— Text block —

··········

How to implement a more holistic approach to your search strategy.

Google changes its search engine’s ranking algorithm over 500 times a year according to Moz, and keeping up with each change can be an exhausting task — unless you understand the purpose behind the changes and implement a more holistic approach to your search strategy. Understanding Google’s intentions with these updates will better equip you to create a long-term search acquisition strategy that is progressive instead of reactionary. This approach will work for 99% of publishers and businesses and is meant to specifically cover “on-page factors” for a content-based search acquisition strategy.

Google Search in 2013

In 2013, Google Search became better at understanding queries in the form of questions – instead of responding to them by parsing words individually, it can now understand questions in their entirety and respond to them accordingly. There was a continued focus on devaluation of low-quality content and rewarding high-quality content. It became more important to not just have high-quality content, but content that demonstrates industry-specific or subject-specific thought leadership and authority. Finally, Google released a new feature that allows for better indexing and resurfacing of long-form, in-depth content when relevant.

Google Search in 2012

In 2012, Google Search focused on strongly refining signals that indicate authority and fighting those actively trying to manipulate these signals. This included common tactics such as inorganically obtained external links, over optimization through keyword stuffing, relying on exact-match domains for ranking (as opposed to high-quality content), as well as websites that prioritize monetization over searcher utility. On the flip side, Google rewarded sites with high-quality and original content (and an added emphasis on content freshness) and good site design and architecture.

··········

— Work task —
According to the text on search strategy, how many times a year does Google change its search engine's ranking algorithm, and who is cited for that figure? Please answer in one sentence.

— Provided material —

··········

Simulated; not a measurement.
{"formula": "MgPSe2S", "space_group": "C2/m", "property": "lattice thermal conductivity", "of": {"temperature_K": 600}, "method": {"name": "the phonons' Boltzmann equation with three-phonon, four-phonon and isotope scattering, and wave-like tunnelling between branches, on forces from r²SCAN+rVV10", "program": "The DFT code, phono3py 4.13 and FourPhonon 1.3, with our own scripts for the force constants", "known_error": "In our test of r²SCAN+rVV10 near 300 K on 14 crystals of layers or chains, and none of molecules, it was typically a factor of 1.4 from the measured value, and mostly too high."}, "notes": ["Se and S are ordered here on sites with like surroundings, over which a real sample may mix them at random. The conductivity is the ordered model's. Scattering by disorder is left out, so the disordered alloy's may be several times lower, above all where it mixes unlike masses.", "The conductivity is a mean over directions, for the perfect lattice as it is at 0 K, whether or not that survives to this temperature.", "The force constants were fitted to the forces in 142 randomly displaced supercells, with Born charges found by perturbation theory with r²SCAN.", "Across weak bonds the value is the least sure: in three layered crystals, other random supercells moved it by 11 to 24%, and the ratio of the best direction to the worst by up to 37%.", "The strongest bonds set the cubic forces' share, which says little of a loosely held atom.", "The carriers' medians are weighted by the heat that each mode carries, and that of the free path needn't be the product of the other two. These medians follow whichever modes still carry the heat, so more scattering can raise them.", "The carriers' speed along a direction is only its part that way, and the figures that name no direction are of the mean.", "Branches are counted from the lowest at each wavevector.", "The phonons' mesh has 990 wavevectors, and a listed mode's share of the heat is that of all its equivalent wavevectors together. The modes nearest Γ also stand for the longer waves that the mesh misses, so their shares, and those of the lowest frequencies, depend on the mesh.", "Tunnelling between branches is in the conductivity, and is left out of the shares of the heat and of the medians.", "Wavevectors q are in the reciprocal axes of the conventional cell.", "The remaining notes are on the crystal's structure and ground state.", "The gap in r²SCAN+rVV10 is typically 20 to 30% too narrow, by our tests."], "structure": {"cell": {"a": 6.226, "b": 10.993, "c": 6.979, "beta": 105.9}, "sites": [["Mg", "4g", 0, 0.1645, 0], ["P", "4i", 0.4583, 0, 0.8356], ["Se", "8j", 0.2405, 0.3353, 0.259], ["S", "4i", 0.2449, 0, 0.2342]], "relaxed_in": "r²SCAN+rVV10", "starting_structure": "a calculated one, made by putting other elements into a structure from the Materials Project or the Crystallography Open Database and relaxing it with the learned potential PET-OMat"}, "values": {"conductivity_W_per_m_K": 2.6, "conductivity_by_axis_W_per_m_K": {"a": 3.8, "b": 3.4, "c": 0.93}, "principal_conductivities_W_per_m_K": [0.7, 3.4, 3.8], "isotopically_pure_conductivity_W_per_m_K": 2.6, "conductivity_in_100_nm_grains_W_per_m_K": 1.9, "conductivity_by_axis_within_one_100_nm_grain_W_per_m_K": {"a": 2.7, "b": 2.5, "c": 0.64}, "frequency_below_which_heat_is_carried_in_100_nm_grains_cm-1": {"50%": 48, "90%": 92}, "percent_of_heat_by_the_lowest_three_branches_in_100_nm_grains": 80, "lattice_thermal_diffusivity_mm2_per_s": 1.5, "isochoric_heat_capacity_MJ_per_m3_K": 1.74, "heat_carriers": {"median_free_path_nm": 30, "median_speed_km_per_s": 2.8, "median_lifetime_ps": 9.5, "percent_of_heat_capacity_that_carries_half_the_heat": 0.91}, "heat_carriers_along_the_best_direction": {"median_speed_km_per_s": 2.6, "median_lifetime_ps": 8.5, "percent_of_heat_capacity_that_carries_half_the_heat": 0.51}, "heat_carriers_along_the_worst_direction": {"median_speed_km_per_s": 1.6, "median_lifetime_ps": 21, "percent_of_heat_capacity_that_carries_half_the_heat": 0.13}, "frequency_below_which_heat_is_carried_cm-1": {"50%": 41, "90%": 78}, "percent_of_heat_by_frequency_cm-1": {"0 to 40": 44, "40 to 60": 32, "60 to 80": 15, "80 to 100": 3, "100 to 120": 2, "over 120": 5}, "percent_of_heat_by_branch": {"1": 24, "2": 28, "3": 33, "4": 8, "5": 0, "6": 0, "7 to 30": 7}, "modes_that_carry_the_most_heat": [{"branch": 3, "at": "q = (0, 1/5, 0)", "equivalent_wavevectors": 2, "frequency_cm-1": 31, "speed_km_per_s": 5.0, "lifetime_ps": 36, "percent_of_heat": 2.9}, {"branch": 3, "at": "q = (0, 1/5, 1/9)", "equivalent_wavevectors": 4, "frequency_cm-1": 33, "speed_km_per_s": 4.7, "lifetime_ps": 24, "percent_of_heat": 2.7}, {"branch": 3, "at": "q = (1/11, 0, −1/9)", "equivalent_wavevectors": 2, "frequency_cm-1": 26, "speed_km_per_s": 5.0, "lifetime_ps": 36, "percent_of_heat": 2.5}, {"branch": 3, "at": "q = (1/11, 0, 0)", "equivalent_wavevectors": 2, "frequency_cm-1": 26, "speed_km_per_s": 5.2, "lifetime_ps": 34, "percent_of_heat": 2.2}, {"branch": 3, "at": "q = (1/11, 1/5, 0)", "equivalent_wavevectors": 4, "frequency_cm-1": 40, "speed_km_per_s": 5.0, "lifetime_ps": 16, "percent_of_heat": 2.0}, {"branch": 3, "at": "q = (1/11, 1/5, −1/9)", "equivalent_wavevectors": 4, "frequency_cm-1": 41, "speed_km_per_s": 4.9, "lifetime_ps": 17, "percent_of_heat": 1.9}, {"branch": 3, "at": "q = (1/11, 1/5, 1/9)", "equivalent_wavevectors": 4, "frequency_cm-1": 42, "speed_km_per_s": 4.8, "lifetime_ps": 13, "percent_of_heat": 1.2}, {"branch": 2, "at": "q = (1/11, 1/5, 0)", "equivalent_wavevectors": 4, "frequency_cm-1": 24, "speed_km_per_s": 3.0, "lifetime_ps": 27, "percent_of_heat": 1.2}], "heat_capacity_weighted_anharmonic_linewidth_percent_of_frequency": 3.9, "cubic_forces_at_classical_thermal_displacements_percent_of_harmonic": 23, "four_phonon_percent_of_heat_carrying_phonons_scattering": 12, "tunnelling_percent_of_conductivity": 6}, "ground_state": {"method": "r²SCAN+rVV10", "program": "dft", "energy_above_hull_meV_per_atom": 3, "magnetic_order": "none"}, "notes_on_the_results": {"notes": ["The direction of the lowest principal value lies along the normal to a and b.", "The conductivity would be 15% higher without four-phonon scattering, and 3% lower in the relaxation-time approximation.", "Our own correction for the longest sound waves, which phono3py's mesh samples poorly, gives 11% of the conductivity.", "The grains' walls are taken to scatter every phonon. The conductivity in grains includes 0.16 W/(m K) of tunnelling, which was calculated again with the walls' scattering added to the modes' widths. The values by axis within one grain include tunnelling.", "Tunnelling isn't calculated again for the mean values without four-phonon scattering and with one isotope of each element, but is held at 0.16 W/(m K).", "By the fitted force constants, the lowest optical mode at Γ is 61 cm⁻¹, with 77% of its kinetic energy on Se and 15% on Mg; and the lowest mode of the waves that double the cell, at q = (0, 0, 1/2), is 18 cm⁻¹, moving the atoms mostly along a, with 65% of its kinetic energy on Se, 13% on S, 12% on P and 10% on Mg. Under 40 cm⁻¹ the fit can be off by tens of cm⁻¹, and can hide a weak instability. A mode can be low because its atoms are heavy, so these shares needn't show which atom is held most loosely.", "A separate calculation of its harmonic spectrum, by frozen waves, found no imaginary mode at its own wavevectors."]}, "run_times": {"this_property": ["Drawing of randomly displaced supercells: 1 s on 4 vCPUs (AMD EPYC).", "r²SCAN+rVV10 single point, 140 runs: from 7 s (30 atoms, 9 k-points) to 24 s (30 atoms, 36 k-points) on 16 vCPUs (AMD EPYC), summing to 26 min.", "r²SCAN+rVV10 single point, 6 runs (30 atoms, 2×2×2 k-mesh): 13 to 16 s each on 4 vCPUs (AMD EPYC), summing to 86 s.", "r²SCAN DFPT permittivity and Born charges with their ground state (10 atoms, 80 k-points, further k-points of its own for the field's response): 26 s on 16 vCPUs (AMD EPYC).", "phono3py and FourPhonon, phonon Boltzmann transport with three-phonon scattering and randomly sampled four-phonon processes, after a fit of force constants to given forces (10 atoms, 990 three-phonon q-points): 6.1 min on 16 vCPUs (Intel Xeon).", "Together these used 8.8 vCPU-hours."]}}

··········

— Solution —
Google changes its search engine's ranking algorithm over 500 times a year, according to Moz.